> [Task]: According to the post about agency and APS systems below, what split does Joe give between yes and no on the question being discussed?
==== Source extract
I ended up writing a long rant about agency in my review of Joe Carlsmith’s report on x-risk from power-seeking AI. I’ve polished the rant a bit and posted it into this sequence. The central analogy between APS-AI and self-propelled machines (“Auto-mobiles”) is a fun one, and I suspect the analogy runs much deeper than I’ve explored so far.
For context, the question being discussed is whether we should “expect incentives to push relevant actors to build agentic planning and strategically aware systems [APS systems] in particular, once doing is possible and financially feasible.”
Joe says 80% yes, 20% no:
“The 20% on false, here, comes centrally from the possibility that the combination of agentic planning and strategic awareness isn’t actually that useful or necessary for many tasks -- including tasks that intuitively seem like they would require it (I’m wary, here, of relying too heavily on my “of course task X requires Y” intuitions). For example, perhaps such tasks will mostly be performed using collections of modular/highly specialized systems that don’t together constitute an APS system; and/or using neural networks that aren’t, in the predictively relevant sense sketched in 2.1.2-3, agentic planning and strategically aware. (To be clear: I expect non-APS systems to play a key role in the economy regardless; in the scenarios where (2) is false, though, they’re basically the only game in town.)”
I agree that “of course X requires Y” intuitions have been wrong in the past and also that evidence from how nature solved the problem in humans and nonhuman animals will not necessarily generalize to artificial intelligence. However:
- Beware isolated demands for rigor. Imagine someone in 1950 saying “Some people thought battleships would beat carriers. Others thought that the entire war would be won from the air. Predicting the future is hard; we shouldn’t be confident. Therefore, we shouldn’t assign more than 90% credence to the claim that powerful, portable computers (assuming we figure out how to build them) will be militarily useful, e.g. in weapon guidance systems or submarine sensor suites. Maybe it’ll turn out that it’s cheaper and more effective to just use humans, or bio-engineered dogs, or whatever. Or maybe there’ll be anti-computer weapons that render them useless. Who knows. The future is hard to predict.” This is what Joe-with-skeptic-hat-on sounds like to me. Battleships vs. carriers was a relatively hard prediction problem; whether computers would be militarily useful was an easy one. I claim it is obvious that APS systems will be powerful and useful for some important niches, just like how it was obvious in 1950 that computers would have at least a few important military applications.
========
==== Data shown
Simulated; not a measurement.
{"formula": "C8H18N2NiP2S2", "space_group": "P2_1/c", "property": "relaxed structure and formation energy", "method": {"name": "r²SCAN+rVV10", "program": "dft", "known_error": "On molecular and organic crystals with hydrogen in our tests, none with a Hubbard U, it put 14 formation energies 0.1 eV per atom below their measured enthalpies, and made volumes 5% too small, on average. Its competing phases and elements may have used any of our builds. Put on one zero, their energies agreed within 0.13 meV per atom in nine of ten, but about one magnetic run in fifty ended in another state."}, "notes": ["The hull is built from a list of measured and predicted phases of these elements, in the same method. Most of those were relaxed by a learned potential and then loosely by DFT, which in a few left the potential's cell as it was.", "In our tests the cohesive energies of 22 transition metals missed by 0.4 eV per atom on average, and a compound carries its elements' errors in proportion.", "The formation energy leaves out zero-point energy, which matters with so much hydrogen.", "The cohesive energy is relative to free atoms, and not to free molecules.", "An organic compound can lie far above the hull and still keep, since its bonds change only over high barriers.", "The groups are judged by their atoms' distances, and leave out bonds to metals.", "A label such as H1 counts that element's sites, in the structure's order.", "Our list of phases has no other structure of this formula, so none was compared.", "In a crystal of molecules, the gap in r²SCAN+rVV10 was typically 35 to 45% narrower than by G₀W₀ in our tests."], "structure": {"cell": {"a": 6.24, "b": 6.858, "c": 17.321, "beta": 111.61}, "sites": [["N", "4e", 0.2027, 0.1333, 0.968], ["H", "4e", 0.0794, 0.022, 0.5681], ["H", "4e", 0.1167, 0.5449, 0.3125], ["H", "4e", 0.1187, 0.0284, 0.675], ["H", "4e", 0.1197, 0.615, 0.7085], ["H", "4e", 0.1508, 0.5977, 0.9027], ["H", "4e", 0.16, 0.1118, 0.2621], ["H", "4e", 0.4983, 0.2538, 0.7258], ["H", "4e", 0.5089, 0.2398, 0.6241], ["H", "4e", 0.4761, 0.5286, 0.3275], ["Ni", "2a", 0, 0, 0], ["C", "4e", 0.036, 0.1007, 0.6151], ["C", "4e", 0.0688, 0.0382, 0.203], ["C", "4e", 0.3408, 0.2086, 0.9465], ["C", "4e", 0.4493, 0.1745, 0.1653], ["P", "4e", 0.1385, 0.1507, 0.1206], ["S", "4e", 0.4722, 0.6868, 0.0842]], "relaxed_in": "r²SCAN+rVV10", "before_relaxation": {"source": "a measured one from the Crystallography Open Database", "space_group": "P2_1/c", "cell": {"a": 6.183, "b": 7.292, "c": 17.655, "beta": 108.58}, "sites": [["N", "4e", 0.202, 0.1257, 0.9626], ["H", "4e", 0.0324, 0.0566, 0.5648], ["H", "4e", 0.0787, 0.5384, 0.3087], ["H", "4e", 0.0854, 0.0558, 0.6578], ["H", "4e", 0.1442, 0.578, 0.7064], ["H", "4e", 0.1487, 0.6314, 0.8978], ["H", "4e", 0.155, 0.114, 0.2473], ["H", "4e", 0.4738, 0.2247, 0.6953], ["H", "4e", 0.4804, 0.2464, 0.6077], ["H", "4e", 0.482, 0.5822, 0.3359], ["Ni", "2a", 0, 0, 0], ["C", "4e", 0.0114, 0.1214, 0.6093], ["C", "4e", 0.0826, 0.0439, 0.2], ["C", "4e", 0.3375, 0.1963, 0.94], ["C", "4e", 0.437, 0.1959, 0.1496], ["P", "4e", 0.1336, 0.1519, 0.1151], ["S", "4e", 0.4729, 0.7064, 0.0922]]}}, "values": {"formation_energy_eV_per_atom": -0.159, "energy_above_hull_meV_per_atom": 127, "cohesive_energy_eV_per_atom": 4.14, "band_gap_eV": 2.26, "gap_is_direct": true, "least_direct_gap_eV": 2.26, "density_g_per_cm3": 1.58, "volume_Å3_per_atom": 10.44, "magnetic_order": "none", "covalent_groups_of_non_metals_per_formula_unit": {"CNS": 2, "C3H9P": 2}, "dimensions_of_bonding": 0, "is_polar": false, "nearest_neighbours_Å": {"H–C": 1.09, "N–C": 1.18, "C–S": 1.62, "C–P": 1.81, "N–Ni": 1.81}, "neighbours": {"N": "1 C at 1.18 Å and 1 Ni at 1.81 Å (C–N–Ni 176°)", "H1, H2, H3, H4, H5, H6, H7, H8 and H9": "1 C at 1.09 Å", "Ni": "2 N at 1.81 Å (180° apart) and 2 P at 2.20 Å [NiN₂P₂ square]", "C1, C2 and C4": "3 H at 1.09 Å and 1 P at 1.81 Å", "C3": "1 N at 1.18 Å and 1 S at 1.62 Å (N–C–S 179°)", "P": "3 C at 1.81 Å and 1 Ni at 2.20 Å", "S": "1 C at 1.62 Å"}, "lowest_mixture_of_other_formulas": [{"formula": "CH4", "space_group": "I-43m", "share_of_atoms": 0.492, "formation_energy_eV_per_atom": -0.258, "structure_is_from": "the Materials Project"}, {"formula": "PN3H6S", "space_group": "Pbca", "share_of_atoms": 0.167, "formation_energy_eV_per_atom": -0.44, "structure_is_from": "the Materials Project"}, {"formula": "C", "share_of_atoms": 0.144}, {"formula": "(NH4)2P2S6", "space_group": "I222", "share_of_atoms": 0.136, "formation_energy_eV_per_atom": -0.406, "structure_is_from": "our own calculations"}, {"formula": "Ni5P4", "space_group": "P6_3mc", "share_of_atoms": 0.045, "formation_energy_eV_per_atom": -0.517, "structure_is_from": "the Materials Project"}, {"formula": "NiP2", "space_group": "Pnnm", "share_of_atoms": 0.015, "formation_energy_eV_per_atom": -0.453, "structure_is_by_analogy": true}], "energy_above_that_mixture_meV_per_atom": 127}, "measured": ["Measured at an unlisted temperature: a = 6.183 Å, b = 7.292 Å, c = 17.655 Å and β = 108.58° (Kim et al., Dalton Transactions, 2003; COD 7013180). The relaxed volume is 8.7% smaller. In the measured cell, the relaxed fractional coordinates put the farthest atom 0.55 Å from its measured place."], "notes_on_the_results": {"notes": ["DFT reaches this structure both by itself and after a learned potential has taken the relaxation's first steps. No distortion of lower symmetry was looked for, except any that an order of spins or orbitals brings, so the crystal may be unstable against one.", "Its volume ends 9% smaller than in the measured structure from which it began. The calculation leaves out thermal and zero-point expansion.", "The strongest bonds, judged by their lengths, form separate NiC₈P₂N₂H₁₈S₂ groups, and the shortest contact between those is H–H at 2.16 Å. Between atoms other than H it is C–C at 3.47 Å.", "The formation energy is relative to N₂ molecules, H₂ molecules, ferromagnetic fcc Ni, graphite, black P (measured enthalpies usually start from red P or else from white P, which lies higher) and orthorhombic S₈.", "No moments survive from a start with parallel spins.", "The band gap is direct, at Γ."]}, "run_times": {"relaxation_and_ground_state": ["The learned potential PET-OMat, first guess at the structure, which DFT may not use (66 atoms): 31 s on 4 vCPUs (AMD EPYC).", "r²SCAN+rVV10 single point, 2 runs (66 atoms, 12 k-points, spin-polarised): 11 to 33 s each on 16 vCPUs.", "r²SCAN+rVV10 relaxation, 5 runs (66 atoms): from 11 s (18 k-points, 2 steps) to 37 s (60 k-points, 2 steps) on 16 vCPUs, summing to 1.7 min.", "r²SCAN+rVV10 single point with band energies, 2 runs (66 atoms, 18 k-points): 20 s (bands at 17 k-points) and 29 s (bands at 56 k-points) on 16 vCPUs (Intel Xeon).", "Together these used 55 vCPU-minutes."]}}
========
> [Answer to the exercise]: 80% yes, 20% no.